In the 51 years since Barbie entered our homes, we've noticed a difference in her 'quality of life' compared to the average woman. In fact, Barbie is doing much, much better in life than rest of us. The cars, boats, houses, furniture. The clothes. Face it, Barbie has good stuff. And, careers galore! Is there anything she can't do? But what we find really, really annoying is that none of HER moving parts seem to be drifting southward with middle age.

And so, we present this list of some new Barbie dolls to coincide more accurately with her age...

  • Bifocals Barbie -- Comes with her own set of blended-lens fashion frames in six wild colors (half-frames too!), neck chain and large-print editions of Vogue and Martha Stewart Living.
  • Hot Flash Barbie -- Press Barbie's bellybutton and watch her face turn beet red while tiny drops of perspiration appear on her forehead. Comes with hand-held fan and tiny tissues.
  • Facial Hair Barbie -- As Barbie's hormone levels shift, see her whiskers grow. Available with teensy tweezers and magnifying mirror.

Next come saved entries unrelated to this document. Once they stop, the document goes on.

Computed values

Within r2SCAN+U, Ba3Cu2PuO9 in C2/m, no. 12 is found to have a net magnetic moment μ of 0.00 μB per atom. Within r2SCAN+U, La2MnO5 in P2_1/c, no. 14 is found to have a distance to the convex hull of 0.0 meV per atom and a density ρ of 6.82 g/cc. La2Zn4SnGe3 in P-4m2, no. 115 was studied in r²SCAN, where its Zn–Ge nearest-neighbor distance equals 2.42 angstrom, its Zn–Sn nearest-neighbor distance equals 2.65 angstrom and its La–Zn nearest-neighbor distance equals 3.36 angstrom. Within r²SCAN, Ta3ZnC2 in P6_3/mmc, no. 194 is found to have a plasma energy of 3.18 eV, a √⟨v_F²⟩ of 3.62 ×10⁵ m/s, a resistivity–mean free path product (ρλ) of 19.0 ×10⁻¹⁶ Ω m², a smallest principal plasma frequency of 2.74 eV, a largest principal plasma frequency of 3.38 eV and a product of bulk resistivity and mean free path (ρ_0λ) along the optimal axis of 16.7 ×10⁻¹⁶ Ω m². Within r²SCAN, YRu2B2 in Fddd, no. 70 is found to have a Ru–B nearest-neighbor distance of 2.05 angstrom and an Y–B nearest-neighbor distance of 2.77 angstrom. CaNbSbO6 in P-31c, no. 163 was studied in r²SCAN, where its formation energy per atom equals -2.53 eV atom⁻¹. Within r²SCAN, Ti2Ni9Cu in P4/mmm, no. 123 is found to have a density of states at the Fermi level of 0.63 per eV per atom. BaMo3(BO3)4 in C2 was studied in r2SCAN+U, where its distance to the convex hull equals 66 meV per atom and its density ρ equals 4.77 g/cc.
| compound | space group | case | method | remark | result |
|---|---|---|---|---|---|
| elemental ruthenium | P6₃/mmc | substitutional Pd solute on the Ru site at the (0001) deformation fault (I2) | PBEsol on r2SCAN geometries | not checked against measurements; the reference site may not be converged | E_seg at the site nearest the fault plane, negative for binding -0.375 eV |
| SiC | F-43m | Si on C's site at the extrinsic stacking fault on (111), charge 0 | r2SCAN | not checked against measurements | E_seg at the site nearest the fault plane, negative for binding -0.032 eV; Δγ per 1% of sites (dilute random solution estimate) 2.2 mJ/m² |
| single Ta-for-Co substitution 0.9 Å under the mixed Co–Si termination of CoSi(100) | - | - | RPBE on rescaled rev-vdW-DF2 geometries | the same calculation in rev-vdW-DF2 missed its lab check on pure metals | segregation energy ΔE_seg referenced to a like site 4.3 Å beneath the surface (negative values favour this site) -1.51 eV |
| Ge | Fd-3m | Sb on Ge's site at the intrinsic stacking fault on (111), charge 0, with its carrier, as in a heavily doped crystal | HSE06 on r2SCAN geometries (VASP) | not checked against measurements; the cell has little or no gap | E_seg at the site nearest the fault plane, negative for binding -0.070 eV |
| elemental rhodium | Fm3̄m | Si substituting for Rh at the unstable stacking fault for 1/6[112̄] slip on (111) | RPBE on r2SCAN geometries | not checked against measurements | E_seg at the site nearest the fault plane, negative for binding -0.135 eV |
Crystal; Symmetry; Theory; Remark; ΔH_mix relative to Mg2TeS5 (C2/c) and Mg2SeS5 (C2/c) [meV/atom]
Mg4TeSeS10; P-1; revTPSS; doubtful: it includes the strain energy of another functional's geometry; -1.351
DFT results

compound, space group, system, theory, calculated min. direct gap [eV], measured
Sn2F3I, Cmcm, "(110) surface, 12.2 Å film", PBE, 2.705, -
SiGe, Pmma, "(100) surface, 5.9 Å film, hydrogen-capped", vdW-DF-cx, 1.654, -
orthorhombic magnesium silicon nitride(010), "Pna21, orthorhombic", film thickness 12.9 Å, PBE0@PBE, 5.280, "MgSiN2 (Pna21): smallest direct gap = 6.35 eV (film, optical transmittance)"
AgAlSSe(010), "Cc, monoclinic", film thickness 12.5 Å, PBE, 1.804, -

DFT results

When KSmP4O12 (C2/c) is calculated with r2SCAN, the electron effective mass along b is 0.50 m_0, the m<sub>e</sub>* at 14° from a is 0.53 m_0 and the electron effective mass at 14° from the normal to the ab plane is 0.56 m_0. We ran r2SCAN+rVV10 on AlCsSe<sub>2</sub> (C2/c, no. 15) and found that its electron effective mass at 5° from the normal to the ab plane is 0.24 m_0, its m<sub>e</sub>* at 5° from a is 0.30 m_0 and its electron effective mass along b is 0.33 m_0. When UNiSrSe<sub>3</sub> (Cmcm, no. 63) is calculated with r2SCAN, the electron effective mass along [001] is 2.8 m_0, the electron effective mass along the a axis is 4.0 m_0 and the electron effective mass along b is 43 m_0. When EuH<sub>2</sub>SiO<sub>4</sub> (I-42d, no. 122) is calculated with r2SCAN, the conduction-band effective mass parallel to the ab plane is 0.43 m_0 and the electron effective mass along [001] is 0.47 m_0.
{"formula": "triclinic Cd2SnSe3S", "sg": "P1, #1", "xc": "HSE", "volume [Å³/atom]": 28.5}
{"formula": "CsVO3", "sg": "Pbcm", "case": "(010) surface, 18.2 Å film", "xc": "PET-OMat-S+D3(BJ) (machine-learned potential)", "surface energy [J/m2]": 0.25}
{"formula": "orthorhombic In3GaP3As", "sg": "Amm2, #38", "case": "Ti_Ga defect, 1 in 4", "xc": "r2SCAN+D3(BJ)-ATM", "computed widest gap near the Fermi level [eV]": 0.517, "computed gap between filled and empty levels [eV]": 0.378}
{"formula": "HfO2", "sg": "Pbcn", "case": "(010) surface, 11.4 Å film", "xc": "LDA", "ionization energy [eV]": 7.10}
{"formula": "monoclinic Ru3PtPd2Si3", "sg": "Pm, #6", "case": "Pb_Pt defect, 1 in 4", "xc": "GGA-PBEsol", "density of states within about 0.4 eV of the Fermi level [states/eV per atom]": 0.708}
{"formula": "tetragonal SnPb", "sg": "I-4m2, #119", "xc": "PET-MAD-S 1.6 (machine-learned potential)", "volume [Å³/atom]": 30.3}
{"formula": "monoclinic In5GaP6", "sg": "C2, #5", "case": "neutral V_P defect (site 1 of 3), 36-atom cell, from the pure elements", "xc": "r²SCAN", "formation energy [eV]": 2.85}
{"formula": "chalcopyrite ZnGeP2", "sg": "I-42d", "case": "Cd substituting for Ge, 1 in 8", "xc": "rev-vdW-DF2", "computed widest gap near the Fermi level [eV]": 0.791, "computed gap between filled and empty levels [eV]": 0.000, "experiment": "undoped ZnGeP2 (I-42d): band gap 2.0 eV (single crystal, absorption edge and electroreflectance)"}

MnCoSb4 (P2/m, monoclinic)
functional: SevenNet-l3i5 (machine-learned potential)
isotropic shear modulus μ (Hill approximation): 25.46 GPa
polycrystalline Young's modulus (Hill): 66.57 GPa

SrPd2As2 (I4/mmm, tetragonal), La_Sr defect, 1 in 5
functional: r2SCAN+rVV10
remark: doubtful: it includes the strain energy of another functional's geometry
substitution energy: -0.76 eV

Na14Mn2O9 (P-3, trigonal), neutral V_Na defect (site 3 of 3), 25-atom cell
functional: LDA+U
total spin moment ms of the cell: 9 Bohr magnetons
maximum local spin moment: 4.424 Bohr magnetons

CuRu3 (Pm-3m)
functional: PET-OMat-S (machine-learned potential)
mean atomic volume: 13.5 Å3/atom

CoZn3O4 (Pm, monoclinic), Al_Zn defect (site 3 of 3), 1 in 12
functional: DFT (r2SCAN)
remark: doubtful
density of states within about 0.4 eV of the Fermi energy: 0.071 states/eV per atom

Fe2PtNi (Pmmm, orthorhombic), (110) surface plane, 6.4 Å film
functional: DFT (PBE)
net spin moment: 1.73 μ_B/atom

rhombohedral Sb2Te3 (R-3m, rhombohedral), neutral Te_i defect, 35-atom cell, Sb-rich
functional: optB88-vdW
remark: doubtful: it includes the strain energy of another functional's geometry
defect formation energy: 3.03 eV

half-Heusler ScNiSb
functional: DFT (r2SCAN)
theoretical widest gap in the density of states around EF: 0.357 eV
theoretical E_gap (HOMO-LUMO): 0.357 eV
measured: band gap 0.38 eV (Arrhenius fit of resistivity)

C15b Be5Au, Si_Be defect (6-fold site), 2.5% Si
functional: WC
density of states within about 0.4 eV of the Fermi energy: 0.163 states/eV per atom

ZrPdSn (F-43m, cubic)
functional: MACE-MPA-0 (machine-learned potential)
mean atomic volume: 21.8 Å3/atom
measured: volume 21.05 Å³/atom (diffraction)

PdSe (P6_3/mmc, hexagonal)
functional: DFT-LDA
density of states within about 0.2 eV of the Fermi energy: 0.466 states/eV per atom

RbO (Immm, orthorhombic), (010) surface plane, 11.9 Å film
functional: DFT (PBE)
EA: 1.46 eV

FeB-type TiSi (Pnma), (100) surface, 9.6 Å film
functional: DFT-LDA
mean nearest-neighbour (NN) spacing: 2.426 Å
vertical distance between the film's topmost and bottommost nuclei: 8.016 Å
minimum interatomic distance: 2.355 Å

SnSi2 (I-4m2, tetragonal), (100) surface plane, 8.2 Å film, hydrogen-capped
functional: DFT (r2SCAN)
theoretical bandgap: 1.00 eV

ZrTiSi4 (F222, orthorhombic), (110) surface plane, 8.6 Å film
functional: DFT (PBE)
mean nearest-neighbour (NN) spacing: 2.543 Å
vertical distance between the film's topmost and bottommost nuclei: 7.728 Å
minimum interatomic distance: 2.449 Å

LiCuClBr (P3m1, trigonal), (11-20) surface plane, 9.7 Å film
functional: hybrid DFT (HSE06)
theoretical bandgap: 3.89 eV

[SCAN+rVV10] monoclinic PtPdTe2Se2 (P21/c): calculated energy separation between the highest filled and lowest empty states = 0.000 eV
[GFN1-xTB (tight binding)] rhombohedral Ge3Si3C8 (R3m): calculated energy separation between the highest filled and lowest empty states = 0.112 eV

Computed values

Formula	System	Method	Remark	Result
O vacancy filled by one H in amorphous InGaZnO₄	site average, E_F at the conduction-band edge, referenced to ½O₂ and ½H₂	DFT (r2SCAN)	a learned potential made the glass; not checked against measurements	energy required to form the defect in charge state +1 3.06 eV
Ti(CH3NCH2)(N(CH3)2)3 adsorbed on Si-terminated C49-TiSi2(021) (axes a < c < b)	-	rev-vdW-DF2	this method missed its lab check	energy of formation from Ti(s), CH₄(g), NH₃(g) and H₂(g) 3.80 eV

Calculated properties

Q: What does DFT (LDA) give for Ta4CoSi (space group I422) (uniaxial [110] strain of +1.6%)?
A: The density of states within about 0.2 eV of the Fermi level is 0.901 states/eV per atom, the energy relative to the unstrained cell is 3.625 meV/atom and the uniaxial stress, positive in tension is 4.764 GPa.

Q: What does DFT-PBEsol give for TiNb5 (space group Cmmm) (P = 10 GPa)?
A: The density of states within about 0.2 eV of the Fermi level is 1.468 states/eV per atom.

Task: estimate the GW (G₀W₀@PBEsol) result for B2 FeAl.
Answer: density of states within about 0.2 eV of the Fermi level 1.166 states/eV per atom and spin polarisation near the Fermi level -77.46 %

Task: estimate the DFT-HSE06 result for Au3AsTe4 (space group I-42m) (under biaxial strain of +1.5% in the (001) plane).
Answer: density of states within about 0.2 eV of the Fermi level 0.228 states/eV per atom, energy relative to the unstrained cell 1.802 meV/atom and mean in-plane stress, positive in tension 0.652 GPa

Task: estimate the MS-PBEl result for Mo2RhCu (space group Pmmm) (in the Mo2RhPt lattice).
Answer: density of states within about 0.2 eV of the Fermi level 0.669 states/eV per atom and mean Fermi velocity 4.467 10⁵ m/s

Q: What does optB86b-vdW give for TiGaSi (space group Cmcm) (at 12 GPa)?
A: The density of states within about 0.2 eV of the Fermi level is 0.477 states/eV per atom.

Q: What does LDA (VWN) give for TiNbGe (space group P4/nmm)?
A: The density of states within about 0.2 eV of the Fermi level is 0.651 states/eV per atom.

Task: estimate the LAK result for CoPtSi4 (space group P4/mmm) (P = 3 GPa).
Answer: density of states within about 0.2 eV of the Fermi level 0.209 states/eV per atom

Q: What does DFT-r2SCAN give for TiLi2 (space group P6/mmm) (in the TiAg2 lattice)?
A: The density of states within about 0.2 eV of the Fermi level is 0.785 states/eV per atom, the mean Fermi velocity is 2.968 10⁵ m/s, the Drude plasma energy (mean over directions) is 3.540 eV, the Drude plasma energy (in the basal plane) is 3.179 eV, the Drude plasma energy (along c) is 4.169 eV and the resistivity times mean free path, ρλ (mean over directions) is 14.19 10⁻¹⁶ Ω m².

Q: What does BLYP give for MnCo2Sn4 (space group R-3m)?
A: The density of states within about 0.2 eV of the Fermi level is 0.402 states/eV per atom.

Q: What does TM give for Zr2Ge (space group I4/mcm)?
A: The density of states within about 0.2 eV of the Fermi level is 0.483 states/eV per atom.

Task: estimate the MGGAC result for FrAgF5 (space group C2/m) (+2% biaxial strain in the (010) plane).
Answer: density of states within about 0.2 eV of the Fermi level 0.077 states/eV per atom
Compound  Space group  Functional  Directionally averaged hole effective mass (harmonic mean) [m0]
K2InTlI6  R3  r²SCAN  1.133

CaNi4P3 [P4/mmm, #123] was studied in DFT (r2SCAN), where its total magnetic moment per atom equals 0.00 μB per atom. Within DFT (r2SCAN), Sc7In3N2 [Cmmm] is found to have an E_f of -1.12 eV atom⁻¹. Rb2Ge2Se5 [C2/c, #15] was studied in r²SCAN+rVV10, where its E_f equals -0.81 eV atom⁻¹. Within DFT (r2SCAN), VAs2 [C2/m] is found to have a cell volume per atom of 16.0 Å³ per atom.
First-principles data

We ran DD-RSH-CAM on Ru on As's site in monoclinic As2Se3 in P21/c (on the 4e site with 3 Se neighbours at a mean 2.42 Å) (remark: this charge state isn't settled) and found that its distance from the Ru atom to its nearest neighbour, Se (charge +1) is 2.31 Å, its displacement of the Ru atom from the lattice site (charge +1) is 0.33 Å, its distance from the Ru atom to its nearest neighbour, Se (charge 0) is 2.34 Å, its displacement of the Ru atom from the lattice site (charge 0) is 0.33 Å, its distance from the Ru atom to its nearest neighbour, Se (charge -1) is 2.39 Å and its displacement of the Ru atom from the lattice site (charge -1) is 0.45 Å.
Compound & Symmetry & Functional & Result \\
\hline
monoclinic C₁₆H₁₄Cl₂Cu₂N₂O₂ & P2₁/c, No. 14 & r²SCAN+SOC & spin splitting of the valence band 0.00 meV; valence-band spin-splitting constant 0.00 eV Å; conduction-band spin splitting Δ_c 0.00 meV; k-linear conduction-band spin-splitting coefficient 0.00 eV Å \\
K3Tl3CaBr8 & R-3m & r²SCAN+SOC & spin splitting of the valence band 0.00 meV; valence-band spin-splitting constant 0.00 eV Å; conduction-band spin splitting Δ_c 0.00 meV; k-linear conduction-band spin-splitting coefficient 0.00 eV Å \\
Fr2AgAlCl6 & Fm-3m & r²SCAN+SOC & spin splitting of the valence band 0.00 meV; valence-band spin-splitting constant 0.00 eV Å; conduction-band spin splitting Δ_c 0.00 meV; k-linear conduction-band spin-splitting coefficient 0.00 eV Å \\
trigonal TlPbBiCl₆ & P3̄1c, No. 163 & r²SCAN+SOC & spin splitting of the valence band 0.00 meV; valence-band spin-splitting constant 0.00 eV Å; conduction-band spin splitting Δ_c 0.00 meV; k-linear conduction-band spin-splitting coefficient 0.00 eV Å \\
triclinic C₈H₇N₅O₂ & P1̄, No. 2 & r²SCAN+SOC & spin splitting of the valence band 0.00 meV; valence-band spin-splitting constant 0.00 eV Å; conduction-band spin splitting Δ_c 0.00 meV; k-linear conduction-band spin-splitting coefficient 0.00 eV Å \\
monoclinic Rb₄Bi₂O₅ & Cm, No. 8 & r²SCAN+SOC & spin splitting of the valence band 7 meV; valence-band spin-splitting constant 0.09 eV Å; conduction-band spin splitting Δ_c 120 meV; k-linear conduction-band spin-splitting coefficient 0.55 eV Å \\
triclinic Hf₃ZrO₈ & P1̄, No. 2 & r²SCAN+SOC & spin splitting of the valence band 0.00 meV; valence-band spin-splitting constant 0.00 eV Å; conduction-band spin splitting Δ_c 0.00 meV; k-linear conduction-band spin-splitting coefficient 0.00 eV Å \\
trigonal Fr₃Br₂Cl & P3̄m1, No. 164 & r²SCAN+SOC & spin splitting of the valence band 0.00 meV; valence-band spin-splitting constant 0.00 eV Å; conduction-band spin splitting Δ_c 0.00 meV; k-linear conduction-band spin-splitting coefficient 0.00 eV Å \\
orthorhombic LaRhH₄ & Immm, No. 71 & r²SCAN+SOC & spin splitting of the valence band 0.00 meV; valence-band spin-splitting constant 0.00 eV Å; conduction-band spin splitting Δ_c 0.00 meV; k-linear conduction-band spin-splitting coefficient 0.00 eV Å \\
orthorhombic CsHgAuSe₂ & Cmme, No. 67 & r²SCAN+SOC & spin splitting of the valence band 0.00 meV; valence-band spin-splitting constant 0.00 eV Å; conduction-band spin splitting Δ_c 0.00 meV; k-linear conduction-band spin-splitting coefficient 0.00 eV Å \\
triclinic Sr(H₂SO₄)(HSO₄)₂ & P1̄, No. 2 & r²SCAN+SOC & spin splitting of the valence band 0.00 meV; valence-band spin-splitting constant 0.00 eV Å; conduction-band spin splitting Δ_c 0.00 meV; k-linear conduction-band spin-splitting coefficient 0.00 eV Å \\
monoclinic Ba₆Ge₂O & P2₁/c, No. 14 & r²SCAN+SOC & spin splitting of the valence band 0.00 meV; valence-band spin-splitting constant 0.00 eV Å; conduction-band spin splitting Δ_c 0.00 meV; k-linear conduction-band spin-splitting coefficient 0.00 eV Å \\
Rb2TlTaO4 & I-4 & r²SCAN+SOC & spin splitting of the valence band 79 meV; conduction-band spin splitting Δ_c 0.00 meV \\
hexagonal Ca₄CuP₃ & P6₃/mmc, No. 194 & r²SCAN+SOC & spin splitting of the valence band 0.00 meV; valence-band spin-splitting constant 0.00 eV Å; conduction-band spin splitting Δ_c 0.00 meV; k-linear conduction-band spin-splitting coefficient 0.00 eV Å \\
tetragonal Rb₂(N₃)Br & P4/mbm, No. 127 & r²SCAN+SOC & spin splitting of the valence band 0.00 meV; valence-band spin-splitting constant 0.00 eV Å; conduction-band spin splitting Δ_c 0.00 meV; k-linear conduction-band spin-splitting coefficient 0.00 eV Å \\
Hg2PBr & Pmma & r²SCAN+SOC & spin splitting of the valence band 0.00 meV; valence-band spin-splitting constant 0.00 eV Å; conduction-band spin splitting Δ_c 0.00 meV; k-linear conduction-band spin-splitting coefficient 0.00 eV Å \\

First-principles data

When a surface N atom (bonded to 3 Al, and to Si of the adsorbate; 0.1 Å above the adsorbate-free surface's top heavy atom) beside reacted SiH2Cl2 (split into ClH2Si (on Al and N) and Cl (on Al)) on bare AlN(10-10) (coverage 1.08 per nm²) is calculated with r2SCAN ΔSCF on r2SCAN+rVV10 geometries (remark: its lab check passed, but had no case like this; other products may be lower), the N 1s core-level binding energy (CLBE, from the surface's pre-adsorption vacuum level, aligned to one measured peak) is 402.37 eV, the N 1s chemical shift referenced to the substrate's own N 1s line is 1.26 eV, the initial-state term of ΔE_B(N 1s) relative to the substrate line is 0.99 eV and the N 1s XPS shift due to final-state effects, measured from the substrate's own peak is 0.27 eV.
We ran PBEsol ΔSCF on r2SCAN+rVV10 geometries on an N atom (in C6H18HfN3; bonded to 2 C and Hf, and to Si of the surface) of the adsorbed product of the step N-H* + Hf(NMe2)4 → N-Hf(NMe2)3* + HNMe2 on a-Si3N4 with 4.3 NH2/nm² and 4.3 NH/nm² (θ = 0.86 nm⁻²) (remark: its lab check passed, but had no case like this; one small patch, and a learned potential made the glass; the surface is metastable, as it has a lower form; the product may have lower forms) and found that its N 1s core-level binding energy (CLBE, from the surface's pre-adsorption vacuum level, aligned to one measured peak) is 402.72 eV and its N 1s chemical shift referenced to the substrate's own N 1s line is 1.56 eV.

  • Flabby Arms Barbie -- Hide Barbie's droopy triceps with these new, roomier-sleeved gowns. Good news on the tummy front, too-muumuus with tummy-support panels are included.
  • Bunion Barbie -- Years of disco dancing in stiletto heels have definitely taken their toll on Barbie's dainty arched feet. Soothe her sores with the pumice stone and plasters, then slip on soft terry mules.
  • No-More-Wrinkles Barbie -- Erase those pesky crow's-feet and lip lines with a tube of Skin Sparkle-Spackle, from Barbie's own line of exclusive age-blasting cosmetics.
  • Soccer Mom Barbie -- All that experience as a cheerleader is really paying off as Barbie dusts off her old high school megaphone to root for Babs and Ken, Jr. Comes with minivan in robin-egg blue or white, and cooler filled with doughnut holes and fruit punch.
  • Mid-life Crisis Barbie -- She ditched Ken last year. Now Barbie needs a change, and Alonzo (her personal trainer) is just what the doctor ordered, along with Prozac. They're hopping in her new red Miata and heading for the Napa Valley to open a Bed & Breakfast. Includes a real tape of "Breaking Up Is Hard to Do."
  • Recovery Barbie -- Too many parties have finally caught up with the ultimate party girl. Now she does Twelve Steps instead of dance steps. Clean and sober, she's going to meetings religiously. Comes with a little copy of The Big Book and a six-pack of Diet Coke.
  • Post-Menopausal Barbie -- This Barbie wets her pants when she sneezes, forgets where she puts things, and cries alot. Comes with Depends and Kleenex. As a bonus this year, the book "Getting In Touch with Your Inner Self" is included.